Eager to snatch a piece of the burgeoning SMB storage market, Hewlett-Packard Co. has released its own answer to the network storage needs of smaller companies with a new StorageWorks All-in-One (AiO) Storage System

HP is the latest in the growing list of tier one vendors striving to make storage for small and medium businesses a low-cost reality. Earlier this year EMC Corp., and most recently Network Appliance, introduced small business storage appliances to their portfolios.

HP’s solution combines network attached storage (NAS), storage area network (SAN) and data protection under a single management framework.

Typically SMBs have two to three servers running applications such as Microsoft Exchange, Microsoft SQL Server, Oracle and accounting software all sitting on direct attached storage, said Parag Suri, category business manager for network storage solutions at HP Canada.

“DAS (directly attached storage) is not very efficient and difficult to manage because when you want to add more storage, you have to buy more servers or add more disk creating islands of storage and servers, making management a total nightmare,” said Suri.

According to HP, more than 60 per cent of SMB customers have not deployed networked storage, said Suri, mainly due to cost and complexity.

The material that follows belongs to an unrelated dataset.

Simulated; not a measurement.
{"formula": "GaSiP3", "space_group": "Pnma", "property": "optical response and colour of a metal", "method": {"name": "r²SCAN", "program": "dft", "known_error": "In our tests on 21 metals, its reflectance near 633 nm missed the measured one by 4 percentage points in the median, but by 19 to 28 in copper, TiN and AuAl₂, and in an earlier test by 38 in VN."}, "notes": ["The spectrum is that of independent particles, without local fields or spin–orbit coupling. The free electrons' damping isn't calculated, but taken as 0.1 eV. The transitions between bands are smeared by 0.1 eV, and their lifetimes, which would smooth peaks and dips, are left out.", "A reflectance is a flat surface's at normal incidence, and the colour is that of its mirror reflection in daylight. They and ε are means over polarisations. The film is free-standing and has that mean ε, and the sunlight is AM1.5G. The sphere is far smaller than the wavelength, and a value for a range is a mean over photon energy."], "caution": "Some of these results are doubtful; see the notes after them.", "values": {"unscreened_plasma_energy_of_free_electrons_eV": null, "polarisation_of_plasmon_and_onset": "none, as they are those of the mean ε", "lowest_plasmon_eV": null, "interband_onset_eV": 1.22, "reflectance_percent": {"450 nm": 47, "550 nm": 46, "633 nm": 44, "650 nm": 44}, "permittivity_at_633_nm": {"ε1": 23, "ε2": 7.1}, "interband_ε2": {"0.5 eV": 0.02, "0.75 eV": 0.01, "1 eV": 0.3, "1.25 eV": 1.3, "1.5 eV": 3.9, "2 eV": 7.7, "3 eV": 17, "5 eV": 16}, "colour_CIELAB": {"L*": 74, "a*": -1, "b*": -1, "C*": 2}, "sunlight_absorbed_by_an_opaque_piece_percent": 57, "daylight_through_a_10_nm_film_percent": 26, "width_of_hyperbolic_range_eV": 0.0, "absorption_of_a_small_sphere_in_water_um2_per_um3": {"400 to 700 nm": 5.1, "700 to 1350 nm": 0.63}, "mean_interband_ε2_from_800_to_2500_nm": 1.0}, "structure": {"cell": {"a": 5.83, "b": 9.997, "c": 6.263}, "sites": [["Ga", "4a", 0, 0, 0], ["Si", "4c", 0.0047, 0.25, 0.4286], ["P", "4c", 0.1165, 0.25, 0.0873], ["P", "8d", 0.1089, 0.0608, 0.6013]], "relaxed_in": "r²SCAN", "starting_structure": "a calculated one from the Alexandria database"}, "ground_state": {"method": "r²SCAN", "program": "dft", "energy_above_hull_meV_per_atom": 103, "magnetic_order": "none"}, "notes_on_the_results": {"notes": ["In this method it is a semimetal, whose few free carriers depend on how the Fermi level is smeared. Their plasma energy comes out about 0.3 eV (0.4 along a, 0.2 along b and 0.4 along c), which is too rough to count as a value, and the plasmon gets none either.", "Up to 8 eV, the mean ε₂ of the transitions between bands has a local peak of 22 at 4.2 eV. It first reaches 1 at 1.22 eV.", "At 633 nm, depending on the polarisation, it reflects 46% along a, 43% along b and 44% along c, a contrast of 3 points.", "The absorption of a small sphere of it in water has no strong, clear peak between 0.5 and 5 eV, but rises to 32 μm² per μm³ by 5 eV. The sphere's plasmon needs ε₁ near −3.5 and a small ε₂.", "From 4.37 eV to 4.99 eV, ε₁ is negative for one polarisation and positive for another. But to count as hyperbolic it has to be larger in size than ε₂ in both, and no such range is 0.05 eV wide. Within that stretch it comes nearest at 4.63 eV, where ε is 2.6 + 17i along a, −3.2 + 22i along b and −1.1 + 16i along c.", "The remaining notes are on the crystal's structure and ground state.", "The ground state's bands, in r²SCAN, touch or overlap only slightly, and that functional can close a real gap."]}, "run_times": {"this_property": ["r²SCAN single point with independent-particle optics (20 atoms, 90 k-points, 45-point k-mesh for the optics, 171 bands, k·p interpolation between the k-points): 84 s on 4 vCPUs (AMD EPYC)."]}}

But with HP’s product “all the functionality is built into a single device with a simple management interface which works at the application level,” he said.

Sweet spot

The HP AiO, which runs Microsoft Windows Storage Server 2003 R2, is available in two models. The entry-level AiO400 comes with a raw Serial ATA (SATA) drive capacity of one terabyte and is listed at $7,000.

The AiO600 starts at 1.5TB or 3TB of SATA storage or 876GB of serial attached SCSI drives with a list price starting at $9,000.

Suri said the sweet spot for an AiO storage system is a customer with three to 14 servers and between 50 and 250 employees. “You don’t have to buy separate NAS, SAN and data protection technology plus the management interface is dead easy,” he added.

The AiO storage manager allows IT administrators to view storage use and data protection in an application-centric framework and in less than 10 clicks, said Suri, customers can set up shared storage for Exchange with Microsoft and HP best practice recommendations.

According to John Sloan, senior research analyst at Info-Tech Research Group, HP’s focus on the management layer of its AiO system puts the company at an advantage. “They’re (HP) taking an application oriented view which is a plus for them,” he said. In late 2005, Sloan said there was a renewed interest in mid-market storage solutions in the $50,000 price range, but over the last four months “the pendulum has shifted and vendors are now focusing on products for SMBs.” He said as Windows Server 2003 R2 finds its way into more NAS appliance products, “traditional NAS vendors will be peddling their appliances as iSCSI/NAS all-in-one type solutions.”